The percentage of households that owned their homes was unchanged at 66.9 percent in the July-September quarter, the Census Bureau said Tuesday. That's the same as the April-June quarter.
The last time the rate was lower was in 1999, when the rate was 66.7 percent.
For decades, 64 percent of American homes were owned by their occupants. That began to climb in 1995, with strong encouragement from President Bill Clinton and later on from President George W. Bush.
Democrats, including Rep. Barney Frank, D-Mass., pushed for mortgage buyers Fannie Mae and Freddie Mac to purchase more loans targeted toward low-income Americans. Republicans encouraged subprime lending to borrowers with weak credit and fought off regulation of the industry, despite warnings that many of those loans had predatory terms.
Homeownership hit a peak of more than 69 percent in 2004 at the height of the housing boom. But the housing bubble burst in 2006 and the rate has been declining gradually since then.
"They just assumed: The more homeownership the better," said Dean Baker, co-director of the Center for Economic and Policy Research, a liberal Washington think-tank.
A record number of foreclosures and tight lending standards are expected to keep pushing the homeownership rate down and it will eventually return to pre-1995 levels, said IHS Global Insight economist Patrick Newport.

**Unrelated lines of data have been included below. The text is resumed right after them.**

First-principles data

Formula	Symmetry	Case	Functional	Remark	Result
indium gallium aluminum nitride In₂GaAlN₄	Pm	neutral vacancy on the aluminum sublattice (V_Al), 32 atoms per supercell	DFT-PBE	-	net spin moment of the cell 3 μB; largest spin moment on one atom 0.478 μB
silicon carbide	Cm	antimony incorporated on the silicon sublattice (Sb_Si) (site 3 of 4), 1 of 16 replaced	DFT-PBEsol	-	net spin moment of the cell 0.999 μB; largest spin moment on one atom 0.135 μB
ScLuSi₂O₇	C2	neutral lutetium self-interstitial (Luᵢ), 33 atoms per supercell	DFT (r2SCAN)	-	net spin moment of the cell 1 μB; largest spin moment on one atom 0.164 μB
indium gallium aluminum arsenide InGa₃AlAs₅	P1	neutral gallium-on-arsenic antisite (Ga_As) (next to 1 Al, 2 Ga and 1 In), 30 atoms per supercell	PBE+D3	-	net spin moment of the cell 0.002 μB; largest spin moment on one atom 0.000 μB
MgCdSe2	P3m1	Sb substituting for Se (next to 3 Cd and 1 Mg), 1 in 18	DFT-PBE	-	net spin moment of the cell 1 μB; largest spin moment on one atom 0.210 μB
Ga₄Se₃S	Imm2	neutral vacancy on the gallium sublattice (V_Ga) (site 1 of 4), 32 atoms per supercell	optB88-vdW	doubtful: the moment doesn't fit the electron count, so bands are partly filled on this k-mesh	net spin moment of the cell 0.578 μB; largest spin moment on one atom 0.194 μB
Zn2SiO4	I-42d	neutral Zn vacancy, 28-atom cell	DFT-PBE	-	net spin moment of the cell 2 μB; largest spin moment on one atom 0.193 μB
B20 cobalt monosilicide	-	neutral vacancy on the silicon sublattice (V_Si), 32 atoms per supercell	DFT-PBE	doubtful: the moment doesn't fit the electron count, so bands are partly filled on this k-mesh	net spin moment of the cell 3.818 μB; largest spin moment on one atom 0.340 μB
BiSbSeTe₂	-	arsenic incorporated on the tellurium sublattice (As_Te) (site 2 of 4) in a sheet, 1 of 8 replaced	PBE+D3(BJ)	doubtful	net spin moment of the cell 0.973 μB
Na₃Cl₂I	P3̄m1	sulfur incorporated on the iodine sublattice (S_I), 1 of 4 replaced	RPBE+D3	doubtful	net spin moment of the cell 1 μB
GeSi₂N₄	Cc	neutral nitrogen self-interstitial (Nᵢ), 28 atoms per supercell	DFT-PBEsol	-	net spin moment of the cell 1 μB; largest spin moment on one atom 0.298 μB
Ge2As2Te5	P-3m1	neutral Ge-on-As antisite, 36-atom cell	PBEsol0	doubtful	net spin moment of the cell 0.498 μB; largest spin moment on one atom 0.040 μB
willemite-II Si3N4	I-43d	Ga substituting for Si, 1 in 12	SCAN	-	net spin moment of the cell 1 μB; largest spin moment on one atom 0.080 μB
magnesium zinc oxide Mg₂Zn₅O₇	R3m	neutral vacancy on the zinc sublattice (V_Zn) (site 3 of 5), 42 atoms per supercell	r²SCAN+D4	-	net spin moment of the cell 1.986 μB; largest spin moment on one atom 0.356 μB
Mo₃WS₄Te₄	P3m1	chlorine incorporated on the sulfur sublattice (Cl_S) (site 3 of 4), 1 of 16 replaced	rVV10	doubtful	net spin moment of the cell 0.235 μB; largest spin moment on one atom 0.072 μB
xenotime YPO4	I41/amd	F substituting for O, 1 in 24	DFT-PBEsol	-	net spin moment of the cell 1 μB; largest spin moment on one atom 0.122 μB
indium arsenide	P3m1	manganese incorporated on the indium sublattice (Mn_In), 1 of 18 replaced	DFT-PBEsol	doubtful: the moment doesn't fit the electron count, so bands are partly filled on this k-mesh	net spin moment of the cell 3.778 μB; largest spin moment on one atom 3.471 μB
rubidium calcium tin chloride Rb₂CaSnCl₆	R3	strontium incorporated on the rubidium sublattice (Sr_Rb) (site 1 of 2), 1 of 6 replaced	DFT (LDA)	-	net spin moment of the cell 1 μB; largest spin moment on one atom 0.273 μB
antifluorite sodium telluride	-	neutral sodium-on-tellurium antisite (Na_Te), 24 atoms per supercell	DFT-PBEsol	-	net spin moment of the cell 0.926 μB; largest spin moment on one atom 0.022 μB
GaIn₃Se₂S₂	P3m1	cadmium incorporated on the indium sublattice (Cd_In) (next to 1 In and 3 S), 1 of 12 replaced	HSE03	doubtful	net spin moment of the cell 0.500 μB; largest spin moment on one atom 0.062 μB
manganese hafnium oxide MnHfO₃	R3c	indium incorporated on the manganese sublattice (In_Mn), 1 of 8 replaced	DFT (LDA)	-	net spin moment of the cell 4.021 μB; largest spin moment on one atom 3.803 μB
Cs₂ClBr	P4/mmm	neutral vacancy on the cesium sublattice (V_Cs), 32 atoms per supercell	DFT-PBEsol	doubtful: the moment doesn't fit the electron count, so bands are partly filled on this k-mesh	net spin moment of the cell 0.719 μB; largest spin moment on one atom 0.051 μB
ilmenite-type sodium niobate	R3̄	neutral niobium-on-sodium antisite (Nb_Na), 40 atoms per supercell	DFT-PBE	-	net spin moment of the cell 2 μB; largest spin moment on one atom 1.155 μB
silica	P1	arsenic incorporated on the oxygen sublattice (As_O) (site 3 of 8), 1 of 16 replaced	DFT-PBE	-	net spin moment of the cell 1 μB; largest spin moment on one atom 0.316 μB
indium gallium nitride In₅GaN₆	P31m	mercury incorporated on the indium sublattice (Hg_In) (site 2 of 2), 1 of 15 replaced	BLYP	doubtful	net spin moment of the cell 0.000 μB; largest spin moment on one atom 0.000 μB
W₂SSe₃	P3m1	neutral vacancy on the tungsten sublattice (V_W) (next to 6 Se), 24 atoms per supercell	PBE+D3(BJ)	doubtful: the moment doesn't fit the electron count, so bands are partly filled on this k-mesh	net spin moment of the cell 0.746 μB; largest spin moment on one atom 0.058 μB
orthorhombic calcium manganite	-	nitrogen incorporated on the oxygen sublattice (N_O) (5-fold site), 4.17% N substitution	optB88-vdW	not the ground state	net spin moment of the cell 23 μB; largest spin moment on one atom 2.693 μB
Bi₃SbTe₆	-	tin incorporated on the bismuth sublattice (Sn_Bi) (site 2 of 3) in a sheet, 1 of 6 replaced	DFT (r2SCAN)	doubtful: the moment doesn't fit the electron count, so bands are partly filled on this k-mesh	net spin moment of the cell 0.778 μB; largest spin moment on one atom 0.112 μB
CdZnO2	Cm	Mn substituting for Zn, under +3% of biaxial strain in the (10-10) plane (on the ordered crystal's own axes), 11.1% Mn	DFT (r2SCAN)	-	net spin moment of the cell 4.926 μB; largest spin moment on one atom 3.902 μB
zinc-blende gallium nitride	F4̄3m	lead incorporated on the gallium sublattice (Pb_Ga), 1 of 16 replaced	DFT-PBE	doubtful	net spin moment of the cell 0.593 μB; largest spin moment on one atom 0.082 μB
rubidium bromide	P4/mmm	selenium incorporated on the bromine sublattice (Se_Br), 6.25% Se-doped, under +1% (001) epitaxial strain	WC	-	net spin moment of the cell 1 μB; largest spin moment on one atom 0.792 μB
LiAl5O8	Pmna	neutral Al vacancy (site 3 of 3), 28-atom cell	DFT-PBE	-	net spin moment of the cell 3 μB; largest spin moment on one atom 0.512 μB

The housing troubles have brought the government's role in promoting homeownership into question. Most analysts agree that both the Clinton and Bush administrations placed too much emphasis on encouraging homeownership - promoting and enabling loans to borrowers with poor credit and those with small down payments.
"The consensus is, in a lot of cases, it just makes sense for a lot of people to rent," Newport said.
About 18.8 million homes, or 14.4 percent of all houses and apartments, were vacant, according to the government survey. Without vacation homes, that rate would be 11 percent.
The number of vacant homes has soared over the past four years from about 16 million at the start of 2006. It has been hovering around 19 million since the end of 2008. There are around 131 million housing units nationwide, according to the Census Bureau.
About 2.5 percent of all primary residences were vacant and for sale and 10.3 percent of all year-round rental units were listed as vacant and for rent.
Banks have seized more than 816,000 homes through the first nine months of the year and are on pace to seize more than a million, according to foreclosure listing service RealtyTrac Inc.